I see my grandfather in his suede western jacket and bolo tie. He’s 88 now, and at 6-foot-4 with a strong build, a deep booming voice and hands that have always reminded me of boxing gloves, he could have easily doubled for John Wayne while in his prime. And though my grandfather has always had a beautiful, rich bass singing voice, he would always jokingly threaten to join the church choir as if he couldn’t sing. The silly antic was ongoing between grandpa and the small handful of choir members for decades.

Throughout their span as congregants, my grandparents were dedicated and integral members. Grandpa did the majority of the lawn mowing, the snow removal and the building maintenance. For 25 years my grandmother organized the annual fall bazaar. This was the church’s biggest fundraiser and required a great deal of her time and dedication. She was fortunate to have had a lot of really wonderful help over the years. The church always smelled so good on bazaar day, roast beef or ham. Members baked delicious homemade treats: fruit pies, cakes, danishes, cookies and crusty bread. Handmade crafts were sold, things knitted and sewed by sweet grandmotherly types.

My sister tells a funny story regarding the one and only time grandpa ever gave her a spanking, which I’m certain was more of a little pat on the bottom knowing my gentle giant of a grandfather. She and my cousin, dressed in their Sunday best, were waiting outside one wet spring day for my grandparents. My grandfather told her: “I know you love to roll down this hill, but wait until after church so you don’t ruin that pretty dress.” Well, she went ahead and rolled anyway and was completely covered in mud and grass stains from her patent leather shoes to her white tights and her pale blue dress! We were country kids and that was an awfully big temptation for a 4 year old! We all laugh about it now.
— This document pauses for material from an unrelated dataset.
Computed values

With HSE06+D3, we obtain for C4H12Si (space group Pnma) (8 GPa) an a-axis lattice constant of 11.54 angstrom, a unit cell dimension b of 6.901 angstrom, a c-axis lattice parameter of 5.574 angstrom, a calculated density of 1.321 g/cm3, an average distance from each atom to its closest neighbor of 1.127 angstrom and a min. C–1NN distance of 1.081 angstrom. Measurements on C4H12Si (Pnma) find a = 13.131, b = 8.198, c = 6.329 Å (single crystal, 100 K, single-crystal X-ray diffraction, on the paper's own axes).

It pains me to say that last month, this classic New England looking church with its white steeple, its double red door, and its loving purpose, closed its doors forever. There just weren’t enough members to support it any longer.

I wonder what will become of the building that holds all of these memories. The roll of mints that I’d dig around for in grandma’s purse, where three generations of my family were wed and where five generations shared faith and love. I wonder if other people share similar sentiments in regard to the prolific number of small country churches that have been folding over the past few decades? These modest places brimming with simple elegance where young couples begin their life’s journey, where babies are baptized, where messages of kindness and hope are shared on Sundays and where, when life comes full circle, we gather to say goodbye.

I feel a strange but very real pull to purchase the church when it is put on to the real estate market, but in reality I know this would be a foolish for many reasons. What would my family do with a church? I realize that these precious memories reside in my heart and not in the building itself, still, I feel such a strong, tangible connection to it. It is as much a part of my family’s history as a family farm is to the generations that have farmed it.

What to do in a situation like this? When your heart and soul are compelling you to do one thing, and your logical brain is yelling “Danger, Will Robinson! This makes no sense!”

In his novel, “The Alchemist,” Paulo Coelho writes “You will never be able to escape from your heart. So it’s better to listen to what it has to say.”

If only it were that simple! What would you do?